Many of the roads around Jasper are in need of resurfacing, but officials have different ideas about how to do all the work.
At the September meeting of the Jasper Board of Mayor and Aldermen, Mayor Paul Evans said Phillips Avenue, Mimosa Street, Cash Road, Seventh Street and Danny Drive were at the top of the list for repaving.
He said the work would be done by the Marion County Highway Department for $110,184.
"We were looking to get another price to compare with, but I don't have it yet," Evans said. "We're running out of time to get at least some of it done because they'll be closing the asphalt plant when it turns cold."
Alderman Paul West said the county highway department's price historically has been hard to beat.
However, the county's price is "significantly" higher than estimates from two years ago, Alderman Josh Jennings said.
"I wish we had something else to compare this to, but the highway department has been very good to us," Evans said.
"I think we need to move forward," Alderman Leon Rash said.

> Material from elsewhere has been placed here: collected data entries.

# Output of a DFT surrogate

formula & space group & theory & result \\
\hline
Ba$_{2}$GeS$_{4}$ & Ama2 & ML-r2SCAN+rVV10 & hole eff. mass 1.76 m₀ \\
CdZn$_{4}$O$_{5}$ & I-4m2 & ML-DFT (r2SCAN) & hole eff. mass 1.86 m₀ \\
C$_{6}$H$_{13}$Cl$_{3}$CoN$_{2}$ & P2$_{1}$ & ML-r2SCAN+rVV10 & hole eff. mass 22.6 m₀ \\
C$_{7}$H$_{5}$BrClNO$_{2}$ & P1 & ML-DFT (r2SCAN) & hole eff. mass 6.6 m₀ \\
Tl$_{2}$Ag$_{2}$ThS$_{4}$ & C2/m & ML-r2SCAN+rVV10 & hole eff. mass 1.02 m₀ \\
Sr8MnTe8As9P & I-42m & ML-r2SCAN+rVV10 & hole eff. mass 1.04 m₀ \\
C12Zn12Cl2Br2O3 & P-1 & ML-r2SCAN+rVV10 & hole eff. mass 1.41 m₀ \\
C$_{23}$H$_{32}$N$_{4}$ & P1 & ML-r2SCAN+rVV10 & hole eff. mass 10.8 m₀ \\
Hg$_{9}$GeSbPO$_{12}$ & Cc & ML-DFT (r2SCAN) & hole eff. mass 2.50 m₀ \\
CaNp$_{2}$O$_{6}$ & Amm2 & ML-r2SCAN+U & hole eff. mass 5.8 m₀ \\
CsV$_{4}$CuO$_{9}$ & P321 & ML-r2SCAN+U & hole eff. mass 7.9 m₀ \\
Be(OH)2 & P212121 & ML-DFT (r2SCAN) & hole eff. mass 4.8 m₀ \\
Mg$_{3}$Te$_{2}$Se & Imm2 & ML-r2SCAN+rVV10 & hole eff. mass 0.94 m₀ \\
Y2(CO2)3 & C2/m & ML-DFT (r2SCAN) & hole eff. mass 2.10 m₀ \\
ScInAl$_{2}$O$_{6}$ & P-3m1 & ML-DFT (r2SCAN) & hole eff. mass 2.17 m₀ \\
Ba$_{5}$Si$_{8}$O$_{21}$ & C2/c & ML-r2SCAN+rVV10 & hole eff. mass 15.7 m₀ \\
NaLiSrSiO$_{4}$ & I-4 & ML-DFT (r2SCAN) & hole eff. mass 4.8 m₀ \\
Ra$_{2}$OSe & P4/nmm & ML-r2SCAN+rVV10 & hole eff. mass 1.26 m₀ \\
Bi$_{3}$AsO$_{7}$ & C222$_{1}$ & ML-DFT (r2SCAN) & hole eff. mass 1.77 m₀ \\
SrBaAl$_{2}$C$_{2}$N$_{6}$ & P1 & ML-DFT (r2SCAN) & hole eff. mass 1.73 m₀ \\
AgHg$_{3}$SbO$_{6}$ & R-3c & ML-DFT (r2SCAN) & hole eff. mass 3.3 m₀ \\
Ni6H6N2O4 & Pc & ML-r2SCAN+rVV10 & hole eff. mass 1.90 m₀ \\
FeGe$_{4}$As$_{4}$ & P1 & ML-DFT (r2SCAN) & hole eff. mass 1.96 m₀ \\
HfSn$_{2}$S$_{4}$ & Pnma & an ML model of a calculation of effective masses (r2SCAN on HSE06's structure, without spin-orbit coupling) & average effective mass of holes 0.77 m₀ \\
C$_{30}$H$_{24}$Cl$_{6}$N$_{4}$O$_{8}$Mn$_{2}$ & P-1 & ML-r2SCAN+rVV10 & hole eff. mass 20.8 m₀ \\
Bi$_{2}$BaThO$_{6}$ & R3 & ML-DFT (r2SCAN) & hole eff. mass 2.58 m₀ \\
KSeH & R3m & ML-r2SCAN+rVV10 & hole eff. mass 1.35 m₀ \\
Ba$_{7}$Tl$_{2}$I$_{7}$BrO$_{4}$ & I222 & ML-r2SCAN+rVV10 & hole eff. mass 2.75 m₀ \\
RbZnBr$_{3}$ & P-1 & ML-r2SCAN+rVV10 & hole eff. mass 2.50 m₀ \\
Pr$_{2}$Cd$_{6}$O$_{8}$(O$_{2}$) & P2$_{1}$/c & ML-DFT (r2SCAN) & hole eff. mass 3.23 m₀ \\
C5H8O5N2 & P-1 & ML-r2SCAN+rVV10 & hole eff. mass 7.9 m₀ \\
CaBeAsF & P4/nmm & ML-DFT (r2SCAN) & hole eff. mass 0.48 m₀ \\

ML estimates (not first-principles results):

When the (105) surface plane of Zn2CuMg in I4/mmm is calculated with ML-r2SCAN+rVV10, the surface energy is 1.13 J/m². When the (100) surface plane of Ni2PdSn in Fm-3m is calculated with ML-r²SCAN, the surface energy is 1.76 J/m². We ran ML-r2SCAN+rVV10 on the (001) surface plane of Pa3PtO7 in C2221 and found that its surface energy is 1.22 J/m². We ran ML-r2SCAN+rVV10 on the (010) surface plane of K4CdO3 in Cc and found that its surface energy is 0.48 J/m². When the (114) surface plane of Ba2RuO5 in I4mm is calculated with ML-r²SCAN, the surface energy is 0.44 J/m². We ran ML-r²SCAN on the (112) surface of BeInAl2SiN5 in Cc and found that its surface energy is 2.16 J/m². When the (10-11) surface of Ru4Te7S in R3 is calculated with ML-r²SCAN, the surface energy is 0.97 J/m². When the (110) surface plane of Ta2Sb6Mo5O35 in C2/m is calculated with ML-r²SCAN, the surface energy is 0.87 J/m². We ran ML-r²SCAN on the (110) surface plane of BaCaZrSnO6 in F-43m and found that its surface energy is 1.37 J/m². When the (120) surface plane of Ca5Al2Sb6 in Pbam is calculated with ML-r2SCAN+rVV10, the surface energy is 0.73 J/m². We ran ML-r²SCAN on the (11-20) surface plane of Lu8Sc12Te7S21 in R-3c and found that its surface energy is 0.70 J/m². When the (11-20) surface plane of Mo6Fe7 in R-3m is calculated with ML-r²SCAN, the surface energy is 2.80 J/m².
# Learned estimates of DFT results for real and hypothetical materials (not calculations)

Compound	Space group	Case	Method	Defect formation enthalpy ΔH_f [eV]
trigonal MgTiMoO6	P312	neutral oxygen monovacancy, O-rich	ML-r2SCAN	3.93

The board voted unanimously to approve the work.
Resident Gina Campbell said she lives on Phillips Avenue, but Maple Street and Elm Street around Jasper Middle School are in "worse shape" than the streets on the list.
"All the way from Maple to the corner of Third [Street], it's just a mess," she told the board.
Maple Street was not on the town's list because a sewer rehabilitation project is scheduled there soon and the road will have to be "dug up" anyway, Evans said.
"There's no need of going ahead and resurfacing that," he said. "We're going to be digging that thing up here in the next month or so. It will be resurfaced, but it will be a part of the sewer rehab and not this paving [project]."
Elm Street could be on the town's paving list in the spring, but that's not a certainty.
"We've got $150,000 in the budget for paving this year," Evans said. "This is $110,000. That leaves us $40,000 to start off next year before our budget process ends."
Jennings questioned whether or not it would be better for Jasper to borrow $1 million to fix all the town's roads in need of repair if the town already is committed to paying $150,000 for paving each year.
"The only thing that I can't help but think, every year that we don't pave those roads, they get more and more behind the eight ball," Jennings said. "If a road may cost us $100,000 to fix today, three years from now, it may cost $450,000 because of drainage or whatever."
Evans said fixing all the roads at once hasn't been considered because city leaders have been trying to "pay as we go."
Within the next four years, some large loans Jasper has for various projects should be paid off, and he said that could free up almost $100,000 per year.
"That would be, to me, the time to look at [paving all the roads at once]," Evans said. "That's what I'm trying to do — pay as we go. When we get rid of debt service, we can do a lot more."